Las Vegas Sun

April 26, 2024

Illegal immigration declines with tighter border security, fewer jobs

The number of illegal immigrants in the United States and Nevada has dropped significantly in recent years, according to a new report.

The report, released Wednesday by the Pew Hispanic Center, an independent research group, says the number of immigrants estimated to be illegally entering the United States has dropped by nearly two-thirds.

The change has led to an 8 percent decrease in the number of unauthorized immigrants living in the country, from a high of 12 million in March 2007 to 11.1 million in March 2009.

States in the Southwest and Southeast had the largest declines in their unauthorized immigrant populations, with Nevada, Florida and Virginia experiencing decreases statistically large enough to be significant on their own, the report said.

Nevada’s population of illegal immigrants decreased by 50,000 from 2008 to 2009, the report says. The state had an estimated unauthorized immigrant population of 180,000 in 2009.

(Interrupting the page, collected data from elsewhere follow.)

Rough figures, taken from calculations and perturbed at random.

For a bilayer with WSeS on top of HfS2 (remark: this method failed a lab check: barrier for holes), we find the approximate r2SCAN+rVV10 with HSE06 band edges hole barrier from the lower sheet into the upper to be -0.5 eV.
The hole barrier from the lower sheet into the upper for a bilayer with GaSe on top of Mo0.5W0.5Se2 (remark: this method failed a lab check: barrier for holes), according to approximate r2SCAN+rVV10 with HSE06 band edges, is about 0.7 eV.
The approximate r2SCAN+rVV10 with HSE06 band edges functional places the hole barrier from the lower sheet into the upper for a bilayer with ZrNCl on top of BiClTe (remark: this method failed a lab check: barrier for holes) at about 1.9 eV.
In approximate r2SCAN+rVV10 with HSE06 band edges, the hole barrier from the lower sheet into the upper associated with a bilayer with MgAl2Se4 on top of MoTe2 (remark: this method failed a lab check: barrier for holes) is 0.13 eV.
The table lists the approximate r2SCAN+rVV10 with HSE06 band edges hole barrier from the lower sheet into the upper for a bilayer with InSe on top of HfS2 (remark: this method failed a lab check: barrier for holes) as -0.54 eV.
The table lists the approximate r2SCAN+rVV10 with HSE06 band edges hole barrier from the lower sheet into the upper for a bilayer with BiOCl on top of MoSi2N4 (remark: this method failed a lab check: barrier for holes) as 1.69 eV.
If you need the hole barrier from the lower sheet into the upper for a bilayer with Mo0.25W0.75Te2 on top of HfSSe (remark: unreliable, as it has next to no gap; this method failed a lab check: barrier for holes), approximate r2SCAN+rVV10 with HSE06 band edges gives -1.5 eV.
At the approximate r2SCAN+rVV10 with HSE06 band edges level, the hole barrier from the lower sheet into the upper for a bilayer with ZrSe3 on top of HfS2 (remark: this method failed a lab check: barrier for holes) is -1.0 eV.
[approximate r2SCAN+rVV10 with HSE06 band edges] The hole barrier from the lower sheet into the upper for a bilayer with GeH on top of PtTeSe (remark: this method failed a lab check: barrier for holes) is -1.2 eV.
The approximate r2SCAN+rVV10 with HSE06 band edges data give the hole barrier from the lower sheet into the upper for a bilayer with MgCl2 on top of WS2 (remark: this method failed a lab check: barrier for holes) as about 3.5 eV.
Evaluating the hole barrier from the lower sheet into the upper for a bilayer with ZrSeS on top of WS2 (remark: this method failed a lab check: barrier for holes) with approximate r2SCAN+rVV10 with HSE06 band edges gives about 0.18 eV.
The hole barrier from the lower sheet into the upper that approximate r2SCAN+rVV10 with HSE06 band edges assigns to a bilayer with Mo0.75W0.25S2 on top of HfSSe (remark: this method failed a lab check: barrier for holes) is about 0.12 eV.
For the hole barrier from the lower sheet into the upper of a bilayer with MgPSe3 on top of WSe2 (remark: this method failed a lab check: barrier for holes), approximate r2SCAN+rVV10 with HSE06 band edges yields 1.98 eV.
Here the hole barrier from the lower sheet into the upper for a bilayer with PbO on top of SrFI (remark: this method failed a lab check: barrier for holes) is given by approximate r2SCAN+rVV10 with HSE06 band edges as about -2.28 eV.

Estimated by a model fitted to DFT

{"formula": "YSi2 (11-20) [P6/mmm]/SiO2 (001) [I-42d]", "xc": "ML-estimated r2SCAN+rVV10", "remark": "this method failed a lab check: work of separation", "work of separation [J/m²]": 1.59}
{"formula": "TbZn (111) [Pm-3m]/HoTe (100) [Fm-3m]", "xc": "ML-estimated r2SCAN+rVV10", "work of separation [J/m²]": 1.62}
{"formula": "LaAsTe (001) [Pnma]/ZnS (10-10) [P63mc]", "xc": "ML-estimated r2SCAN+rVV10", "work of separation [J/m²]": 0.73}
{"formula": "Pnnm PtGe2(110) on Pnma CaSnO3(010)", "xc": "ML-estimated r2SCAN+rVV10", "remark": "this method failed a lab check: work of separation", "work of separation [J/m²]": 1.18}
Estimates for ideal, clean interfaces

crystal	theory	remark	work of separation W$_{sep}$ [J/m^2]
I4/mmm Na2HgO2(110) on F-43m CuI(110)	ML-estimated r2SCAN+rVV10	-	0.33
Fm-3m SrO(100) on P-3m1 MgCl2(0001)	ML-estimated r2SCAN+rVV10	-	0.24
hexagonal MnAs(10$\bar{1}$0)/cubic V$_{3}$Sb(100) interface	ML-estimated r2SCAN+rVV10	-	2.73
fcc Pt(111)/cubic CdSe(111)A interface	ML-estimated r2SCAN+rVV10	this method failed a lab check: work of separation	1.89
tetragonal TaO$_{2}$(100)/rhombohedral NiS(02$\bar{2}$1) interface	ML-estimated r2SCAN+rVV10	-	1.12
A15 Cr$_{3}$Si(100)/tetragonal CrO$_{2}$(100) interface	ML-estimated r2SCAN+rVV10	-	2.93
tetragonal Ta$_{2}$Si(101)/emplectite BiCuS$_{2}$(001) interface	ML-estimated r2SCAN+rVV10	this method failed a lab check: work of separation	2.59
stannite Ag$_{2}$ZnSnS$_{4}$(001)/orthorhombic Sb$_{2}$S$_{3}$(100) interface	ML-estimated r2SCAN+rVV10	-	0.41
cubic BaS(100)/cubic CsHgF$_{3}$(100) interface	ML-estimated r2SCAN+rVV10	-	1.81
Fm-3m PaAs(100) on P-3m1 CaMg2Bi2(0001)	ML-estimated r2SCAN+rVV10	this method failed a lab check: work of separation	1.08
hexagonal NiSb(0001)/InSe(0001) (P6$_{3}$/mmc) interface	ML-estimated r2SCAN+rVV10	this method failed a lab check: work of separation	1.56
Pm-3m ThTe(110) on Pmmn CuTe(001)	ML-estimated r2SCAN+rVV10	-	1.09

Surrogate-model predictions

| Crystal | Method | Remark | Interfacial work of separation [J/m2] |
|---|---|---|---|
| Ru(0001) on MgSiN2(100) (β-NaFeO2 structure) | ML-predicted r2SCAN+rVV10 | this method failed its lab check | 2.58 |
Estimates for ideal, clean interfaces

compound & functional & work of separation [J/m²] \\
\hline
P63/mmc Hf(10-10) on P4/mbm Hf3Ge2(111) & ML-predicted r2SCAN+rVV10 & 3.85 \\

Illegal immigrants make up 6.8 percent of Nevada’s population, putting it just behind California, where they represent 6.9 percent of the population.

Illegal immigrants also make up a higher share of the labor force in Nevada than in any other state, according to the report.

Illegal immigrants account for 9.4 percent of Nevada’s labor force. In California, it is 9.3 percent.

The Pew report, based on an analysis of census data, says that while illegal immigration has fallen in recent years, the number of unauthorized immigrants in the nation was nearly a third larger in 2009 than in 2000 and three times as large as in 1990.

Otto Merida, the president of the Las Vegas Latin Chamber of Commerce, said he has noticed decrease in the number of Hispanics.

The shrinking population, he said, is likely a result of the combination of increased border enforcement, employers checking applicant’s legal status and the economy.

“The measures that were taken at the border are a little bit more effective than in the past. They’re making it more difficult for people to cross the border,” he said. “It’s getting to be more difficult and then, at the same time, jobs are very scarce.”

Merida said the unemployment rate in the Hispanic community is probably higher than it is for the general population, despite people leaving to find jobs other places.

“People have left town. They have gone not only to Mexico but perhaps to other states where they might find more opportunities,” he said.

While the result is fewer people are applying for each job opening, the larger impact is a negative one on the local economy, Merida said.

“There are less people using services, going to restaurants, going to the movies, going to all the things that any person would do,” he said. “There is less money here circulating, so it does have an economic impact in Southern Nevada.”

UNLV Boyd School of Law Professor Sylvia Lazos, who is co-director of the Research Center for Social Justice and has studied the local Hispanic community, also said a decrease in the immigrant population impacts the economy.

“Certainly immigrants were providing a lot of consumption locally, and I think we’re seeing a lot of local businesses struggling that were based on consumption,” she said. “Because we are contracting, that consumption is not there anymore. You see a lot of empty apartments as well.”

John Tuman, the chair of UNLV’s political science department and director of the Latin American Studies Program, also said the loss of immigrants has contributed to Southern Nevada’s sluggish economy.

“The fact that it seems to be taking us longer to recover compared to nearly every other state is partially related to what’s been happening in the adjustment here and the out-migration,” he said.

But that out-migration is not necessarily the result of stepped-up enforcement, the professors said.

“Economic factors are more important than the enforcement,” Tuman said.

Immigrants typically focus on places where jobs are available and where they have a support network of family and friends, Lazos said.

Las Vegas was especially attractive to immigrants because of its formerly booming construction industry, she said.

“We know many immigrants were employed around the construction industry, and we know the construction industry here has basically crashed,” Lazos said.

Immigrants, both authorized and unauthorized, were especially consolidated in the housing and light industrial segments of the construction industry, and those are areas that have been hardest hit here, Tuman said.

Many immigrants tried to hang on in Las Vegas and the U.S. as long as they could, because economic problems in their home countries meant things were no better there, Tuman said.

“Initially, the outflows were to other states, but there has actually been migration back to Mexico,” he said.

And it’s likely those immigrants won’t be returning until jobs come back, Lazos said.

“Construction is probably not going to come back the way that it did before, so I think that would also indicate that we have probably seen the heyday of immigrant population in Las Vegas come and go,” she said.